### YOUR TASK:
Print nothing except the lines of the listing below from the line with "in r2SCAN (μB)" to the line with "Net spin moment of the 14-atom", each exactly as written, both ends included.

BEGIN RECORDED INFORMATION

MgMnFe4O8 (F-43m)

The starting structure is that of MnZnFe4O8 (F-43m), with Zn replaced by Mg.

VASP relaxed the atoms and the lattice in PBE+U, with PBE PAW potentials (O, Mg, Mn_pv, Fe_pv), a 520 eV cutoff, Gaussian smearing of 0.05 eV, U = 3.9 eV on Mn d, U = 5.3 eV on Fe d and 5×5×5 k-points along the computed cell's own vectors. r2SCAN was run once at that geometry, with no U, from the same starting spins. The spins are collinear and spin–orbit coupling is left out, so no moment has an orbital part. An atom's moment is the part within a sphere round it, so the atoms' moments needn't add up to the cell's. In a test, such moments on V to Ni lay typically 0.2 to 0.4 μB from measured ordered moments. In a test, a search of spin orders like the one below ended with antiparallel spins for three in four known antiferromagnets, and with parallel ones for seven in eight ferromagnets.

Computing times, on virtual CPUs of a shared Intel Xeon server
Method | k-points | Work | Runs | Total CPU time
PBE+U (VASP) | 5×5×5 | 1 cell of 14 atoms, relaxed | 7 | 25 min
r2SCAN (VASP) | 5×5×5 | 1 cell of 14 atoms, fixed geometry | 1 | 9.5 min
A total includes any relaxation, mostly from another method's geometry, and further runs for band edges, spin states, other properties or references, whose cells and meshes can differ.

The PBE+U formation energy is against the pure elements, each relaxed by the same method but with no U on Mn or Fe. It includes the fitted corrections of Wang et al. (2021) that the Materials Project uses: −0.687 eV for each O, −1.668 eV for each Mn and −2.256 eV for each Fe. In a test on known compounds, such values lay typically 0.05 eV per atom from measured enthalpies, and over 0.18 in one case of ten. It doesn't show whether the crystal is stable against other compounds.

The crystal is cubic, F-43m (No. 216), with a = 8.583 Å. These and the sites are of the conventional cell, and the computed one has 14 atoms.

Element | Site | Position | Spin moment in PBE+U (μB) | Spin moment in r2SCAN (μB)
O | 16e | 0.1369, 0.1369, 0.1369 | 0.24 | 0.28
O | 16e | 0.1150, 0.1150, 0.6150 | 0.25 | 0.32
Mg | 4d | 1/4, 1/4, 3/4 | 0.02 | 0.02
Mn | 4a | 0, 0, 0 | −4.47 | −4.27
Fe | 16e | 0.1248, 0.1248, 0.3752 | 4.29 | 4.12

Property | Method and value
Net spin moment of the 14-atom cell | PBE+U gives 15.00 μB, r2SCAN gives 15.00 μB
Formation energy | PBE+U gives −1.977 eV/atom
Volume | PBE+U gives 11.29 Å³ per atom

In PBE+U the state given has antiparallel spins that don't cancel, and a gap at the computed k-points. Its spins started with sizes of 5 μB on Mn and 5 μB on Fe. The crystal was first relaxed from a start with parallel spins, and two other patterns of signs were then tried at that geometry. The lower lay 82 meV per atom of Fe or Mn below the first state, so it was relaxed in its turn and is the one given. The first had parallel spins, with a net moment of 25.00 μB for this cell. An order that wasn't tried may lie lower. The relaxation kept the symmetry of the atoms and their starting spins. Any distortions of under 0.02 Å were then averaged out.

Monoclinic LiGdMo2O8 from first principles

The starting structure is Materials Project mp-1210959.

Method
VASP relaxed the atoms and the lattice in PBE+U, with PBE PAW potentials (Li_sv, O, Mo_pv, Gd), a 520 eV cutoff, Gaussian smearing of 0.05 eV, U = 4.38 eV on Mo d, U = 6 eV on Gd f and 5×4×2 k-points along the computed cell's own vectors. The spins are collinear and spin–orbit coupling is left out, so no moment has an orbital part. An atom's moment is the part within a sphere round it, so the atoms' moments needn't add up to the cell's. In a test, a search of spin orders like the one below ended with antiparallel spins for three in four known antiferromagnets, and with parallel ones for seven in eight ferromagnets.

Computing times, on virtual CPUs of a shared Intel Xeon server
Method | k-points | Work | Runs | Total CPU time
PBE+U (VASP) | 5×4×2 | 1 cell of 24 atoms, relaxed | 3 | 3.8 h
A total includes any relaxation, mostly from another method's geometry, and further runs for band edges, spin states, other properties or references, whose cells and meshes can differ.

The PBE+U formation energy is against the pure elements, each relaxed by the same method but with no U on Mo. It includes the fitted corrections of Wang et al. (2021) that the Materials Project uses: −0.687 eV for each O and −3.202 eV for each Mo. In a test on known compounds, such values lay typically 0.05 eV per atom from measured enthalpies, and over 0.18 in one case of ten. It doesn't show whether the crystal is stable against other compounds.

Results
Net spin moment of the 24-atom cell: PBE+U gives 14.00 μB
Formation energy: PBE+U gives −2.556 eV/atom
Volume: PBE+U gives 12.79 Å³ per atom

In PBE+U the state given has parallel spins, and a gap at the computed k-points. Its spins started with sizes of 1 μB on Mo and 7 μB on Gd. The crystal was first relaxed from a start with parallel spins, and one other pattern of signs was then tried at that geometry. The first state is the one given. The other had antiparallel spins that cancel, and lay within 1 meV per atom of Gd of it, above or below. So small a difference leaves the true order open. The relaxation kept the symmetry of the atoms and their starting spins. Any distortions of under 0.02 Å were then averaged out.

Structure
The crystal is monoclinic, P2/c (No. 13), with a = 5.035 Å, b = 6.036 Å, c = 11.003 Å, β = 113.3°. These and the sites are of the conventional cell, and the computed one has 24 atoms.

Element | Site | Position | Spin moment in PBE+U (μB)
Li | 2e | 0, 0.2279, 3/4 | 0.00
O | 4g | 0.1455, 0.1065, 0.0956 | −0.01
O | 4g | 0.2907, 0.3579, 0.3996 | −0.01
O | 4g | 0.3592, 0.0875, 0.8851 | 0.00
O | 4g | 0.2221, 0.6367, 0.1378 | 0.00
Mo | 4g | 0.2673, 0.1774, 0.5229 | 0.00
Gd | 2f | 1/2, 0.3060, 1/4 | 6.84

END RECORDED INFORMATION

### EXERCISE SOLUTION:
Element | Site | Position | Spin moment in PBE+U (μB) | Spin moment in r2SCAN (μB)
O | 16e | 0.1369, 0.1369, 0.1369 | 0.24 | 0.28
O | 16e | 0.1150, 0.1150, 0.6150 | 0.25 | 0.32
Mg | 4d | 1/4, 1/4, 3/4 | 0.02 | 0.02
Mn | 4a | 0, 0, 0 | −4.47 | −4.27
Fe | 16e | 0.1248, 0.1248, 0.3752 | 4.29 | 4.12

Property | Method and value
Net spin moment of the 14-atom cell | PBE+U gives 15.00 μB, r2SCAN gives 15.00 μB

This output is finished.